→ **INSTRUCTIONS TO FOLLOW**
In the message about a backup/restore problem using BARRIER, which version of Postgres-XC is listed in the system configuration?

→ **SOURCE TEXT**
###

Re: [Postgres-xc-bugs] backup/restore problem using BARRIER

From: Hitoshi H. <hem...@la...> - 2012-05-29 03:43:08

I made mistake. Value "11" is missing indeed.

-hemmi


Hitoshi HEMMI さんは書きました:
> Value "10" is missing, in "i" column; therefore, i  != j in
> each record in second half of the query result list.
> That is the problem we think. Are we wrong?
>
> If it indeed is a problem, I will ask the details to engineers
> who operated this.
>
> -hemmi
>
>
> Michael Paquier さんは書きました:
>   
>> I have a couple of questions.
>> This report lacks of details.
>>
>>     System Configuration:
>>     ---------------------
>>     Architecture : x86_64
>>
>>     Operating Systems :
>>     A. CentOS release 6.2 x86_64
>>     B. RHEL5.7 x86_64
>>     We tried in two environments. See also "Compilers"
>>
>>     Postgres-XC version : Postgres-XC 1.0beta2
>>
>>     Compilers used :
>>     A. gcc (GCC) 4.4.6 20110731 (Red Hat 4.4.6-3)
>>     B. gcc (GCC) 4.1.2 20080704 (Red Hat 4.1.2-51)
>>
>>     Description of problems:
>>     ==============================================
>>     We tested online backup/restore feature using BARRIER,
>>     and found anomalies in restored serial values.

###

→ **GIVEN ENTRIES**
Relaxed structures: B3N2P

A uniaxial stress strained B3N2P along [100]. Positive strain is tensile. Indices refer to the conventional cell of the ordered crystal (Imm2). The atoms and the rest of the lattice relaxed, so that the only stress is the imposed one.

B3N2P (Imm2), -1.6% uniaxial strain along [100], relaxed in r2SCAN (VASP):
{"group": "Imm2", "cell": {"a": 2.743, "b": 8.425, "c": 3.96}, "sites": [["B", "2b", 0, 0.5, 0.9405], ["B", "4d", 0, 0.1863, 0.0256], ["N", "4d", 0, 0.3272, 0.7545], ["P", "2a", 0, 0, 0.7492]]}

B3N2P (Imm2), -1.6% uniaxial strain along [100], relaxed in LDA (Quantum ESPRESSO):
{"group": "Imm2", "cell": {"a": 2.709, "b": 8.347, "c": 3.929}, "sites": [["B", "2b", 0, 0.5, 0.9363], ["B", "4d", 0, 0.1872, 0.0275], ["N", "4d", 0, 0.3272, 0.7543], ["P", "2a", 0, 0, 0.75]]}

B3N2P (Imm2), -0.8% uniaxial strain along [100], relaxed in r2SCAN (VASP):
{"group": "Imm2", "cell": {"a": 2.765, "b": 8.424, "c": 3.954}, "sites": [["B", "2b", 0, 0.5, 0.9412], ["B", "4d", 0, 0.1864, 0.0253], ["N", "4d", 0, 0.3273, 0.7546], ["P", "2a", 0, 0, 0.7489]]}

B3N2P (Imm2), -0.8% uniaxial strain along [100], relaxed in LDA (Quantum ESPRESSO):
{"group": "Imm2", "cell": {"a": 2.731, "b": 8.346, "c": 3.922}, "sites": [["B", "2b", 0, 0.5, 0.063], ["B", "4d", 0, 0.1872, 0.9727], ["N", "4d", 0, 0.3272, 0.2457], ["P", "2a", 0, 0, 0.2504]]}

B3N2P (Imm2), +0.8% uniaxial strain along [100], relaxed in r2SCAN (VASP):
{"group": "Imm2", "cell": {"a": 2.81, "b": 8.42, "c": 3.942}, "sites": [["B", "2b", 0, 0.5, 0.9427], ["B", "4d", 0, 0.1865, 0.0246], ["N", "4d", 0, 0.3274, 0.7549], ["P", "2a", 0, 0, 0.7484]]}

B3N2P (Imm2), +0.8% uniaxial strain along [100], relaxed in LDA (Quantum ESPRESSO):
{"group": "Imm2", "cell": {"a": 2.775, "b": 8.343, "c": 3.909}, "sites": [["B", "2b", 0, 0.5, 0.0616], ["B", "4d", 0, 0.1873, 0.9731], ["N", "4d", 0, 0.3273, 0.2456], ["P", "2a", 0, 0, 0.251]]}

B3N2P (Imm2), +1.6% uniaxial strain along [100], relaxed in r2SCAN (VASP):
{"group": "Imm2", "cell": {"a": 2.832, "b": 8.419, "c": 3.936}, "sites": [["B", "2b", 0, 0.5, 0.0566], ["B", "4d", 0, 0.1866, 0.9758], ["N", "4d", 0, 0.3275, 0.245], ["P", "2a", 0, 0, 0.2519]]}

B3N2P (Imm2), +1.6% uniaxial strain along [100], relaxed in LDA (Quantum ESPRESSO):
{"group": "Imm2", "cell": {"a": 2.797, "b": 8.342, "c": 3.903}, "sites": [["B", "2b", 0, 0.5, 0.0609], ["B", "4d", 0, 0.1874, 0.9733], ["N", "4d", 0, 0.3274, 0.2456], ["P", "2a", 0, 0, 0.2513]]}

B3N2P (Imm2), +1.6% uniaxial strain along [100], other dimensions held, relaxed in r2SCAN (VASP):
{"group": "Imm2", "cell": {"a": 2.832, "b": 8.422, "c": 3.948}, "sites": [["B", "2b", 0, 0.5, 0.0565], ["B", "4d", 0, 0.1866, 0.9758], ["N", "4d", 0, 0.3275, 0.2449], ["P", "2a", 0, 0, 0.2519]]}

B3N2P (Imm2), +1.6% uniaxial strain along [100], other dimensions held, relaxed in LDA (Quantum ESPRESSO):
{"group": "Imm2", "cell": {"a": 2.797, "b": 8.344, "c": 3.916}, "sites": [["B", "2b", 0, 0.5, 0.0608], ["B", "4d", 0, 0.1873, 0.9734], ["N", "4d", 0, 0.3274, 0.2455], ["P", "2a", 0, 0, 0.2514]]}
Relaxed point defects in InTa3O9 (P21/m)

Each is one defect in a periodic cell, named by the atoms that it adds and removes. Nearby atoms may have rearranged, and its site needn't be the most stable one. Unless it was free, the lattice is the bulk crystal's, which may come from another functional.

Mo in place of one Ta atom (In8MoO72Ta23, charge -1, atomic moments summing to 1.8 μB), loosely relaxed in r2SCAN:
104
Lattice="-0.3054 7.3931 8.2737 0.3054 7.3931 -8.2737 -10.2526 7.3931 -0.0216" pbc="T T T"
O -8.298 14.346 -7.309
O -0.534 7.916 -6.498
O -5.647 10.574 -6.504
Ta -2.231 7.327 -5.773
Ta -7.343 11.144 -5.772
Ta -2.218 11.149 -5.757
Ta -7.343 14.729 -5.781
O -2.892 9.243 -5.653
O -6.6 12.933 -5.405
In -4.824 9.229 -4.646
In -9.94 16.615 -4.63
O -3.673 6.997 -4.382
O -8.785 11.477 -4.385
O -3.664 11.493 -4.37
O -8.8 14.424 -4.419
O -1.188 7.777 -3.905
O -6.296 10.672 -3.929
O -1.172 10.697 -3.906
O -6.268 15.166 -3.943
In -5.132 12.976 -3.657
In 0.015 5.565 -3.621
O -8.482 9.239 -2.916
O -3.373 9.242 -2.905
O -8.55 16.681 -2.929
O -1.941 5.544 -2.625
O -7.003 12.88 -2.615
O -1.932 12.937 -2.626
Mo -7.724 14.834 -2.585
Ta -2.612 7.453 -2.52
Ta -2.61 11.031 -2.516
Ta -7.704 11.054 -2.518
O -4.309 6.868 -1.798
O -9.416 11.599 -1.794
O -4.293 11.589 -1.769
O -9.474 14.303 -1.842
O -4.282 14.266 -1.787
O -9.432 19.026 -1.792
O -1.649 3.255 -0.988
O -6.773 7.833 -1.005
O -1.67 7.847 -0.992
O -6.774 10.61 -0.983
O -1.648 10.646 -0.996
O -6.762 15.153 -1.025
O -6.783 18.015 -0.993
O -4.54 9.224 -0.196
O -9.683 9.252 -0.208
O -4.547 16.632 -0.205
O -9.679 16.655 -0.214
Ta -10.216 14.802 -0.092
Ta -0.006 0.023 -0.001
Ta -5.12 7.381 -0.011
Ta -10.25 11.114 -0.018
Ta -5.132 11.075 -0.001
Ta -5.171 14.783 -0.031
Ta -10.251 18.508 -0.024
Ta -5.126 18.465 -0.013
O -5.691 5.535 0.184
O -0.563 5.556 0.187
O -5.671 12.911 0.225
O -0.578 12.952 0.204
O -3.477 4.14 0.99
O -3.467 6.935 0.982
O -8.596 11.545 0.977
O -3.46 11.521 0.986
O -8.596 14.341 0.956
O -3.484 14.333 0.984
O -8.6 18.937 0.975
O -0.83 3.192 1.778
O -5.949 7.892 1.755
O -0.817 7.913 1.76
O -5.943 10.566 1.788
O -0.818 10.587 1.782
O -5.963 15.302 1.765
Ta -2.49 7.343 2.49
Ta -7.65 11.147 2.506
Ta -2.512 11.151 2.511
Ta -7.659 14.723 2.491
O -8.296 9.247 2.59
O -3.18 9.242 2.619
O -8.322 16.631 2.596
O -1.76 5.544 2.896
O -6.89 12.941 2.874
O -1.758 12.941 2.902
In -5.12 9.245 3.629
In -10.239 16.642 3.632
O -3.944 7.016 3.891
O -9.093 11.488 3.873
O -3.96 11.476 3.898
O -9.092 14.393 3.878
O -1.457 7.783 4.365
O -6.592 10.719 4.366
O -1.464 10.702 4.378
O -6.602 15.17 4.352
In -0.303 5.543 4.637
In -5.454 12.923 4.627
O -3.661 9.244 5.371
O -7.388 12.935 5.632
Ta -2.911 7.452 5.747
Ta -8.038 14.844 5.745
Ta -8.054 10.985 5.752
Ta -2.906 11.033 5.758
O -4.607 11.593 6.487
O -9.74 14.288 6.477
O -1.957 7.853 7.274

Mo in place of one Ta atom (In8MoO72Ta23, charge -3, atomic moments summing to 1.8 μB), loosely relaxed in r2SCAN:
104
Lattice="-0.3054 7.3931 8.2737 0.3054 7.3931 -8.2737 -10.2526 7.3931 -0.0216" pbc="T T T"
Ta -9.834 14.763 -8.2
O -8.335 14.366 -7.155
O -0.576 7.931 -6.485
O -5.644 10.572 -6.514
Ta -2.284 7.336 -5.801
Ta -7.328 11.166 -5.766
Ta -2.229 11.159 -5.756
O -2.932 9.264 -5.665
Ta -7.316 14.76 -5.5
O -6.565 12.924 -5.353
In -4.841 9.19 -4.659
In -10.021 16.558 -4.686
O -9.042 14.354 -4.455
O -3.725 7.006 -4.392
O -8.774 11.446 -4.393
O -3.647 11.528 -4.367
O -6.015 15.214 -3.96
O -1.292 7.809 -3.895
O -6.296 10.614 -3.941
O -1.188 10.675 -3.913
In -0.051 5.501 -3.581
In -5.056 13.05 -3.61
O -8.618 16.684 -2.998
O -8.49 9.229 -2.917
O -3.415 9.263 -2.897
Mo -7.77 14.813 -2.846
O -6.994 12.867 -2.687
O -2.001 5.55 -2.614
O -1.885 12.921 -2.608
Ta -2.664 7.469 -2.497
Ta -7.685 11.046 -2.544
Ta -2.606 11.031 -2.519
O -4.353 6.874 -1.806
O -9.406 11.578 -1.792
O -4.284 11.607 -1.771
O -9.495 14.259 -1.833
O -4.232 14.254 -1.798
O -9.438 19.015 -1.793
O -6.707 15.174 -1.157
O -1.651 3.262 -0.982
O -6.783 7.843 -0.998
O -1.684 7.84 -0.984
O -6.767 10.611 -0.999
O -1.648 10.632 -0.995
O -6.792 18.012 -1.004
O -4.539 9.236 -0.201
O -9.677 9.251 -0.188
O -9.686 16.644 -0.216
O -4.537 16.651 -0.213
Ta -10.195 14.764 -0.15
Ta -5.256 14.823 -0.109
Ta -10.242 11.092 -0.01
Ta -5.139 11.091 -0.005
Ta -10.239 18.496 -0.033
Ta -5.141 18.468 -0.009
Ta -5.163 7.412 0.069
O -5.689 5.536 0.178
O -0.573 5.542 0.194
O -5.682 12.917 0.187
O -0.574 12.93 0.217
O -8.591 14.328 0.942
O -3.482 4.157 0.987
O -3.461 6.947 0.99
O -8.596 11.55 0.98
O -3.457 11.516 0.977
O -3.507 14.345 0.966
O -8.588 18.928 0.972
O -5.97 7.907 1.74
O -5.985 15.316 1.74
O -0.842 3.185 1.776
O -0.778 7.912 1.789
O -5.948 10.591 1.78
O -0.802 10.596 1.793
Ta -2.45 7.331 2.482
Ta -7.666 11.15 2.52
Ta -2.497 11.163 2.494
Ta -7.662 14.723 2.478
O -3.121 9.246 2.615
O -8.31 9.27 2.646
O -8.308 16.631 2.58
O -1.713 5.528 2.886
O -6.88 12.944 2.872
O -1.821 12.953 2.897
In -5.044 9.325 3.601
In -10.224 16.642 3.609
O -3.823 6.984 3.901
O -3.977 11.44 3.888
O -9.089 11.54 3.876
O -9.079 14.397 3.879
O -1.399 7.783 4.384
O -6.607 10.733 4.371
O -1.449 10.748 4.388
O -6.613 15.156 4.351
In -0.288 5.573 4.645
In -5.469 12.933 4.654
O -3.598 9.236 5.383
O -7.404 12.924 5.644
Ta -8.072 10.956 5.736
Ta -2.836 7.452 5.793
Ta -2.918 11.03 5.775
Ta -8.035 14.838 5.754
O -4.625 11.585 6.471
O -9.712 14.265 6.512
O -1.906 7.83 7.308

Mo in place of one Ta atom (In8MoO72Ta23, charge -2, atomic moments summing to 2.7 μB), loosely relaxed in r2SCAN:
104
Lattice="-0.3054 7.3931 8.2737 0.3054 7.3931 -8.2737 -10.2526 7.3931 -0.0216" pbc="T T T"
O -8.283 14.353 -7.299
O -0.536 7.911 -6.492
O -5.649 10.576 -6.51
Ta -2.25 7.329 -5.786
Ta -7.339 11.143 -5.766
Ta -7.331 14.737 -5.756
O -2.902 9.252 -5.651
Ta -2.225 11.156 -5.75
O -6.603 12.929 -5.401
In -9.973 16.605 -4.668
In -4.83 9.211 -4.649
O -8.856 14.406 -4.464
O -3.684 6.999 -4.385
O -8.785 11.468 -4.382
O -3.662 11.515 -4.366
O -6.173 15.153 -3.996
O -1.208 7.792 -3.893
O -6.299 10.645 -3.936
O -1.18 10.696 -3.902
In -0.004 5.556 -3.608
In -5.116 13.031 -3.648
O -8.61 16.693 -2.96
O -8.487 9.229 -2.92
O -3.385 9.25 -2.903
Mo -7.766 14.835 -2.664
O -1.966 5.548 -2.618
O -7.005 12.87 -2.641
O -1.912 12.934 -2.615
Ta -2.618 7.462 -2.514
Ta -7.695 11.047 -2.522
Ta -2.618 11.038 -2.515
O -4.32 6.871 -1.81
O -9.408 11.58 -1.779
O -4.294 11.599 -1.765
O -9.547 14.244 -1.833
O -4.267 14.26 -1.795
O -9.434 19.026 -1.785
O -1.65 3.256 -0.983
O -6.771 7.836 -1.012
O -1.686 7.845 -0.977
O -6.768 10.606 -0.984
O -1.65 10.645 -0.995
O -6.721 15.186 -1.032
O -6.783 18.013 -0.998
O -9.681 9.249 -0.19
O -4.533 9.231 -0.203
O -9.688 16.648 -0.215
O -4.521 16.651 -0.19
Ta -10.204 14.782 -0.121
Ta -5.216 14.817 -0.052
Ta -0.002 3.72 0.015
Ta -10.238 7.409 -0.004
Ta -5.117 7.393 -0.011
Ta -5.134 11.089 0.003
Ta -10.25 18.504 -0.026
Ta -5.128 18.469 -0.01
O -5.684 5.54 0.177
O -0.577 5.544 0.216
O -5.667 12.914 0.22
O -0.573 12.946 0.218
O -3.477 4.156 0.996
O -3.464 6.942 0.984
O -8.595 11.543 0.981
O -3.453 11.517 0.985
O -8.596 14.332 0.952
O -3.471 14.333 0.979
O -8.598 18.926 0.976
O -5.96 7.897 1.719
O -0.835 3.185 1.787
O -0.803 7.915 1.779
O -5.941 10.571 1.789
O -0.814 10.589 1.791
O -5.963 15.314 1.783
Ta -2.469 7.344 2.482
Ta -7.652 11.148 2.513
Ta -2.507 11.157 2.51
Ta -7.659 14.72 2.49
O -8.295 9.25 2.605
O -3.164 9.244 2.622
O -8.321 16.624 2.59
O -1.743 5.54 2.897
O -6.88 12.938 2.875
O -1.775 12.945 2.908
In -5.096 9.258 3.626
In -10.237 16.643 3.627
O -3.891 7.011 3.898
O -9.089 11.506 3.872
O -3.967 11.463 3.898
O -9.085 14.388 3.878
O -1.434 7.784 4.374
O -6.601 10.711 4.372
O -1.46 10.718 4.387
O -6.605 15.159 4.357
In -0.298 5.551 4.64
In -5.456 12.926 4.642
O -3.644 9.243 5.378
O -7.396 12.927 5.634
Ta -8.064 10.97 5.748
Ta -8.039 14.838 5.747
Ta -2.894 7.448 5.76
Ta -2.907 11.034 5.765
O -4.613 11.592 6.48
O -9.738 14.28 6.484
O -1.939 7.851 7.283

Mo in place of one Ta atom (In8MoO72Ta23, atomic moments summing to 0.9 μB), loosely relaxed in r2SCAN:
104
Lattice="-0.3054 7.3931 8.2737 0.3054 7.3931 -8.2737 -10.2526 7.3931 -0.0216" pbc="T T T"
Relaxed structures: NaBi

Films of NaBi with (110) faces were cut to different thicknesses. Each has the bulk's composition, and bare surfaces. Indices refer to the conventional cell of the ordered crystal (P4/mmm). On the cubic axes of the simpler crystal in which Na and Bi aren't told apart, (110) is of the type {100}. The in-plane lattice was held at the bulk's, and all atoms relaxed.

NaBi (P4/mmm), relaxed in AM05 (SIESTA):
{"group": "P4/mmm", "cell": {"a": 3.433, "c": 4.829}, "sites": [["Bi", "1a", 0, 0, 0], ["Na", "1d", 0.5, 0.5, 0.5]]}

The (110) surface of NaBi (P4/mmm), 7.2 Å film, relaxed in PBEsol (VASP):
6
Lattice="4.8106 0 0 0 4.8081 0 0 0 17.7857" pbc="T T F"
Na 2.405 0 6.145
Bi 0 2.404 6.565
Bi 0 0 8.893
Na 2.405 2.404 8.893
Bi 0 2.404 11.22
Na 2.405 0 11.641

The (110) surface of NaBi (P4/mmm), 7.2 Å film, relaxed in AM05 (SIESTA):
6
Lattice="4.8285 0 0 0 4.8555 0 0 0 17.7857" pbc="T T F"
Na 2.414 0 6.176
Bi 0 2.428 6.528
Bi 0 0 8.893
Na 2.414 2.428 8.893
Bi 0 2.428 11.257
Na 2.414 0 11.61

The (110) surface of NaBi (P4/mmm), 9.6 Å film, relaxed in PBEsol (VASP):
8
Lattice="4.8106 0 0 0 4.8081 0 0 0 20.1786" pbc="T T F"
Na 2.405 0 6.266
Bi 0 2.404 6.709
Bi 0 0 8.756
Na 2.405 2.404 8.912
Na 2.405 0 11.266
Bi 0 2.404 11.422
Bi 0 0 13.469
Na 2.405 2.404 13.913

The (110) surface of NaBi (P4/mmm), 9.6 Å film, relaxed in AM05 (SIESTA):
8
Lattice="4.8285 0 0 0 4.8555 0 0 0 20.1786" pbc="T T F"
Na 2.414 0 6.292
Bi 0 2.428 6.665
Bi 0 0 8.744
Na 2.414 2.428 8.901
Na 2.414 0 11.278
Bi 0 2.428 11.435
Bi 0 0 13.513
Na 2.414 2.428 13.886

The (110) surface of NaBi (P4/mmm), 12.0 Å film, relaxed in PBEsol (VASP):
10
Lattice="4.8106 0 0 0 4.8081 0 0 0 22.5714" pbc="T T F"
Na 2.405 0 6.164
Bi 0 2.404 6.564
Bi 0 0 8.746
Na 2.405 2.404 8.861
Na 2.405 0 11.286
Bi 0 2.404 11.286
Na 2.405 2.404 13.711
Bi 0 0 13.825
Bi 0 2.404 16.007
Na 2.405 0 16.408

The (110) surface of NaBi (P4/mmm), 12.0 Å film, relaxed in AM05 (SIESTA):
10
Lattice="4.8285 0 0 0 4.8555 0 0 0 22.5714" pbc="T T F"
Na 2.414 0 6.166
Bi 0 2.428 6.501
Bi 0 0 8.715
Na 2.414 2.428 8.835
Na 2.414 0 11.286
Bi 0 2.428 11.286
Na 2.414 2.428 13.737
Bi 0 0 13.857
Bi 0 2.428 16.07
Na 2.414 0 16.406

The (110) surface of NaBi (P4/mmm), 14.4 Å film, relaxed in PBEsol (VASP):
12
Lattice="4.8106 0 0 0 4.8081 0 0 0 24.9643" pbc="T T F"
Na 2.405 0 6.236
Bi 0 2.404 6.66
Bi 0 0 8.718
Na 2.405 2.404 8.889
Na 2.405 0 11.233
Bi 0 2.404 11.414
Bi 0 0 13.55
Na 2.405 2.404 13.731
Na 2.405 0 16.075
Bi 0 2.404 16.246
Bi 0 0 18.305
Na 2.405 2.404 18.728

The (110) surface of NaBi (P4/mmm), 14.4 Å film, relaxed in AM05 (SIESTA):
12
Lattice="4.8285 0 0 0 4.8555 0 0 0 24.9643" pbc="T T F"
Na 2.414 0 6.236
Bi 0 2.428 6.586
Bi 0 0 8.681
Na 2.414 2.428 8.852
Na 2.414 0 11.225
Bi 0 2.428 11.402
Bi 0 0 13.563
Na 2.414 2.428 13.74
Na 2.414 0 16.112
Bi 0 2.428 16.283
Bi 0 0 18.378
Na 2.414 2.428 18.729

###

→ **EXERCISE OUTPUT**
Postgres-XC 1.0beta2